This Comic by Two Women in Goa Takes You on a Dusty Bike Ride to a Mining Protest

By Maya Palit

Photo Credit: Favita Dias and Anjora Noronha

Last year, Ravindra Velip, a young adivasi panch from Caurem, Goa, was arrested and then assaulted in judicial custody.

A 27-year-old activist against illegal mining, he founded ‘Rainbow Warriors’, a society that aims to protect the interests of people whose livelihoods depend ecological economies in Goa.

He was blindfolded and brutally beaten up in jail, and threatened with ‘dire consequences’ if he informed anyone about it, and academics like Nandita Haksar were part of a fact-finding mission which attempted to find out why an FIR had not been registered about the incident.

Photo Credit: Favita Dias

Media scrutiny of the case died down eventually, but now Favita Dias and Anjora Norohna, two women creatives from Goa, have brought it back to life with a new 12-page comic that is available for free and circulating online.

The narrative of ‘Trucked’ begins just after the time that mining recommenced in Goa.

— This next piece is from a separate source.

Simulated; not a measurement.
{"formula": "RbPbCuF6", "space_group": "Imma", "property": "Bader charges", "method": {"name": "r²SCAN+U (U = 3 eV on Cu), with Bader's analysis of the density", "program": "our DFT code", "known_error": "In our tests on over 100 crystals, our DFT code's and VASP's mean charges of an element differed by 0.01 e in the median, and by about 0.3 e at most, in perchlorates, where our DFT code's match a calculation with all the electrons."}, "notes": ["Sites are numbered by element in the order of the structure's list, and are given only where an element's atoms differ by 0.05 e or more.", "A Bader charge is not an oxidation state: in a salt it's usually smaller, and in an alloy it also counts how the atoms share the space.", "Our own script averages the atoms' charges, and gives any maximum of the density on a bond between two like atoms of a non-metal or metalloid to those atoms.", "The values leave out spin–orbit coupling.", "The remaining notes are on the crystal's structure and ground state.", "In our tests on five chlorides and bromides, the gap in r²SCAN with a U was up to 1.5 eV too narrow. We have tested no fluoride, whose gap may be several eV too narrow.", "r²SCAN+U can choose the wrong magnetic order, or give one to a crystal that really has none.", "Where Cu is beyond divalent, the gap and the moments can be false: r²SCAN with a U gave both to LaCuO₃, whose films are paramagnetic metals (Wang et al., arXiv:2504.07369, 2025)."], "caution": "The crystal's structure or ground state is in some doubt; see the notes after the results.", "structure": {"cell": {"a": 7.363, "b": 8.019, "c": 10.103}, "sites": [["Rb", "4e", 0, 0.25, 0.5919], ["Pb", "4a", 0, 0, 0], ["Cu", "4c", 0.25, 0.25, 0.25], ["F", "4e", 0, 0.25, 0.1979], ["F", "4e", 0, 0.25, 0.8708], ["F", "16j", 0.2137, 0.085, 0.3792]], "relaxed_in": "r²SCAN+U (U = 3 eV on Cu)", "starting_structure": "a calculated one from the Alexandria database"}, "values": {"mean_charges_e": {"Rb": 0.93, "Pb": 1.63, "Cu": 1.76, "F": -0.72}, "charges_of_unlike_sites_e": {"F1": -0.69, "F2": -0.81, "F3": -0.7}, "mean_basin_volumes_Å3": {"Rb": 27.4, "Pb": 20.9, "Cu": 7.0, "F": 15.4}}, "ground_state": {"method": "r²SCAN+U", "program": "our DFT code", "energy_above_hull_meV_per_atom": 98, "magnetic_order": "antiferromagnetic"}, "notes_on_the_results": {"notes": ["The remaining notes are on the crystal's structure and ground state.", "Against the structure on which the magnetic orders were first compared, the lowest one's relaxation strains the crystal by up to 1.8% and shifts atoms by up to 0.07 Å."]}, "run_times": {"this_property": ["Our DFT code, r²SCAN+U single point with Bader charges (18 atoms, 128 k-points, spin-polarised): 50 s on 16 vCPUs (Intel Xeon)."]}}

It focusses on an advisai girl named Favita, who receives a message inviting her to a protest about the assault on Ravindra. Prior to then, the mining issue had vaguely bothered her, but off-late it had started to rankle because she identified in certain ways with Ravindra.

The comic takes you through Favita’s dusty bike ride across Goa to the demonstration, where she meets Yelip and other activists. As she learns about keeping secrets, sustainable mining, the large-scale implications of a mine re-opening and the injustices inflicted by the mining corporations, she discovers what it feels like to be politically involved.